• PROBLEMS AND TASKS
(1) What does the writer of the holiday party post consider the big highlight of the party?
(2) In one to three sentences, please explain why the party was more low-key this year, according to the holiday party post.

• TEXT PASSAGE
######

Monday, December 20, 2010

Celebratory Weekend, Part II

Each year we host a holiday party. This tradition started about 5 years ago. And we like to make it fancy, with glass plates, and real wineglasses, and printed and mailed invitations, and RSVP's (which, strangely, people never respond to, so every year it is like a total guess on how many people are attending), and lots and lots of champagne. The big highlight (at least in my mind) is the table of desserts I create (which means that this is pretty much the one time of year I actually put my fancy pastry school degree to good use).
We had our party on Saturday, the day after my hooding (not something I recommend, by-the-by. It is nice to be able to clean the house the night before).
It was a little more low-key this year for the sake of my sanity- fewer people invited, fewer desserts (I passed on things that only I appreciate, like the homemade marshmallows, the champagne ice bucket made out of actual ice, and the "torch-your-own" creme brulee) and kept it (fairly) simple in order to avoid being stressed out. Which I did (avoid being stressed out, I mean). I wore high heels and a fancy dress and drank champagne and had a wonderful evening.

######

• DATA UNDER STUDY
Simulation summary

| Crystal | Space group | Method | Remark | net spin moment [Bohr magnetons per atom] |
|---|---|---|---|---|
| tetragonal Hf1 Mg2 Te4 | #91 | r2SCAN+rVV10 | - | 0.00 |
| hexagonal Bi3 Sc3 Zr2 | #193 | r2SCAN+rVV10 | - | 0.00 |
| trigonal Cu1 Ge1 Ni2 Te8 | #164 | r2SCAN+rVV10 | - | 0.00 |
| rhombohedral Ag3 Cs3 Sb2 | #166 | r2SCAN+rVV10 | - | 0.00 |
| orthorhombic F11 N1 Ta2 Zn2 | #65 | HSE06 | - | 0.00 |
| tetragonal Ac3 Ag1 S2 | #129 | r2SCAN+rVV10 | - | 0.00 |
| rhombohedral F2 H1 Li1 Mg10 O10 | #166 | r2SCAN+rVV10 | - | 0.00 |
| trigonal N34 Sc39 | #164 | r²SCAN | - | 0.00 |
| BiInO3 | R-3 | vdW-DF3-opt2 | - | 0.00 |
| rhombohedral Al7 Cr3 Te14 | #148 | r2SCAN+rVV10 | the magnetic order is undecided | 0.46 |
| monoclinic Fe1 Ge2 Y1 | #11 | r²SCAN | - | 0.00 |
| orthorhombic O3 Pb1 Sn1 | #46 | r²SCAN | - | 0.00 |
| monoclinic Cl2 S1 Zn1 | #5 | r²SCAN | - | 0.00 |
| tetragonal Li2 Nb1 Ni5 Sb2 | #139 | r²SCAN | - | 0.00 |
| tetragonal Co2 Ir1 Ta1 | #139 | r²SCAN | - | 0.21 |
| trigonal C1 In1 Sb1 Zr2 | #156 | r²SCAN | - | 0.00 |
| monoclinic Ga1 O6 Sc3 | #11 | r2SCAN+rVV10 | - | 0.00 |
| orthorhombic Li4 Mg1 N3 Y1 | #21 | r²SCAN | - | 0.00 |
| triclinic Nb2 O7 Ti1 | #2 | r²SCAN | - | 0.00 |
| Rb3NaMg6Sn2O12 | C2/m | r²SCAN | - | 0.00 |
| tetragonal Ba1 Cu1 Ga1 O3 Se1 Sr1 | #129 | HSE06+D3 | - | 0.00 |
| monoclinic Ge4 K1 Ni4 Sc16 Te16 | #10 | r2SCAN+rVV10 | - | 0.00 |
| rhombohedral Mg1 N4 W2 | #166 | r²SCAN | - | 0.00 |
| TaVB2 | Cmcm | GGA-PBEsol | - | 0.00 |
| trigonal Sn1 Sr1 Te2 | #164 | r²SCAN | - | 0.00 |
| Ni3RhPt2 | Cmmm | r²SCAN | - | 0.72 |
| orthorhombic Al1 Cu9 | #59 | r²SCAN | - | 0.00 |
| tetragonal As1 Nb1 | #109 | r2SCAN+rVV10 | - | 0.00 |
| B4AsP3 | P63mc | r2SCAN+rVV10 | - | 0.00 |
| tetragonal Al2 Mg2 N4 Sr1 | #83 | r²SCAN | - | 0.00 |
| triclinic Ga5 Ir1 O12 Sc2 | #2 | r²SCAN | - | 0.00 |
| monoclinic Hf1 O4 Pd1 | #13 | r²SCAN | - | 0.00 |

Simulation summary

compound; space group; system; theory; remark; result; observed
tetragonal Rb3NiO2; P42/mnm, #136; -; DFT (PBEsol); -; mean atomic volume 23 Å³ per atom; -
orthorhombic Cs2AgNbS4; Fddd, #70; (010)-oriented surface, 10.6 Å film; DFT (PBEsol); -; electron affinity (EA) 3.3 eV; -
monoclinic In3GaAl4As8; Pm, #6; -; vdW-DF2; -; mean atomic volume 28 Å³ per atom; -
SrTiN2; -; film with its surfaces parallel to the (100) planes, about 10 Å thick, with Ge for the outermost Ti; DFT (PBEsol); -; ionisation energy 3.9 eV; -
monoclinic KMo2O2Cl7; C2/c, #15; -; r2SCAN meta-GGA; -; largest atomic spin magnetic moment 0.462 μB; -
rock-salt InN; Fm-3m, #225; Co_i×, 32-atom cell, from the pure elements; r2SCAN+rVV10; -; defect formation energy 4.8 eV; -
rhombohedral InGaSTe; R3m, #160; ultrathin sheet, 1 layer; rVV10; doubtful; electron affinity (EA) 4.9 eV; -
monoclinic LiBaBO3; P21/c, #14; -; HSE06 hybrid DFT; -; "lattice parameter a 6.516 Å; unit-cell parameter b 7.104 Å; unit cell dimension c 7.472 Å; β (conventional cell) 118.4 °"; a = 6.461, b = 7.107, c = 7.403 Å (single crystal, single-crystal X-ray diffraction, on the paper's own axes)
rhombohedral LaYSbBi; R3m, #160; Se_Sb, 1 in 7; r2SCAN+SOC; -; average DOS within approximately ±0.4 eV of the Fermi level 0.171 states/eV per atom; -
cubic SrMoF6; Fm-3m, #225; O_F, 1 in 24; r2SCAN meta-GGA; doubtful: the cells may differ in a second way, such as a distortion that only some of them made, so their differences needn't come from the stated change; average DOS within approximately ±0.4 eV of the Fermi level 0.184 states/eV per atom; -
monoclinic CdHg6SeTe2S4; Cm, #8; -; PET-OMat-S+D3(BJ) (machine-learned potential); -; K_0 46 GPa; -
tetragonal La4Cu2O; I4/mmm, #139; (100)-oriented surface, 4.9 Å film; DFT (PBEsol); -; work function φ 2.6 eV; -
tetragonal BaCuN; P42/mmc, #131; V_N×, 24-atom cell; r2SCAN meta-GGA; -; "mean radial shift ⟨Δr⟩ of the defect's first neighbours (negative if inward) 0.046 Å; largest displacement of a host atom 0.046 Å"; -
TiNbW4N6; Pmm2; P substituting for N (site 1 of 4), 1 in 12; r2SCAN meta-GGA; -; substitution energy 2.2 eV; -
orthorhombic HfZr2Ni4Ge2Si2; Immm, #71; -; HSE06 hybrid DFT; -; mean atomic volume 14 Å³ per atom; -
orthorhombic Cu2Ga6AsP3Te4; Fmm2, #42; -; r2SCAN meta-GGA; -; mean atomic volume 24 Å³ per atom; -
SrCuO2; -; film with its surfaces parallel to the (100) planes, about 9 Å thick, with Zn for the outermost Cu; r2SCAN meta-GGA; -; net spin moment 0.0 μB per atom; -
monoclinic Pd2Te2SeS; P21, #4; V_Pd× (site 1 of 2), 24-atom cell; rVV10; doubtful: it relaxed to a cell whose proportions differ from the given one's by over 8%; average DOS within approximately ±0.4 eV of the Fermi level 0.357 states/eV per atom; -
cubic AgZn4In; F-43m, #216; Ga_Zn, 1 in 16; HSE06 hybrid DFT; doubtful: it includes the strain energy of another functional's geometry; substitution energy 0.2 eV; -
D022 VAl3; -; -; r2SCAN+SOC; -; average DOS within approximately ±0.4 eV of the Fermi level 0.247 states/eV per atom; -
cubic SrCaSi; F-43m, #216; -; DFT (PBEsol); -; average electron effective mass 0.46 m_e; -
monoclinic Ca2HgBr6; C2/m, #12; ultrathin sheet, 3 layers; HSE12s+SOC; -; calculated bandgap energy 3.2 eV; -
InSiO3; P-31m; -; DFT (PBEsol); -; median optical transition energy E_med 8.439 eV; -
CsCl-type RuAl; -; Sb_Al, 6.25% Sb; r2SCAN meta-GGA; -; "lattice parameter a 2.997 Å; average bond length at the dopant site (8 nearest neighbors) 2.612 Å; change in cell volume per atom 1.477 %"; -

Computed values

HSE06 run on Ta2NbCo9 (R-3m) (remark: doubtful: it includes the strain energy of another functional's geometry) finished: formation energy = 0.3 eV/atom
r2SCAN run on ordered Zr6Al0.5Ga0.5O (R-3) finished: formation energy = -0.9 eV/atom
r2SCAN run on Fr4HgAsP (P2_1/m) finished: formation energy = -0.5 eV/atom
WC run on K2AgAuTe2 (P-6m2) (remark: doubtful: it includes the strain energy of another functional's geometry) finished: formation energy = -0.6 eV/atom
We ran r²SCAN+U on iron oxyfluoride (P2₁/c, no. 14) and found that its nearest neighbours (Fe–O) is 1.85 Å and its nearest neighbours (Fe–F) is 2.05 Å. When HfZr₂TaN₄ (P2/m, no. 10) is calculated with DFT-r2SCAN, the nearest neighbours (Ta–N) is 2.22 Å, the nearest neighbours (Hf–N) is 2.23 Å and the nearest neighbours (Zr–N) is 2.29 Å.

######

• SOLUTIONS FOR EACH TASK
(1) The table of desserts the writer creates.

(2) The writer kept the party more low-key for the sake of their sanity. Inviting fewer people, making fewer desserts and keeping it fairly simple were meant to avoid being stressed out.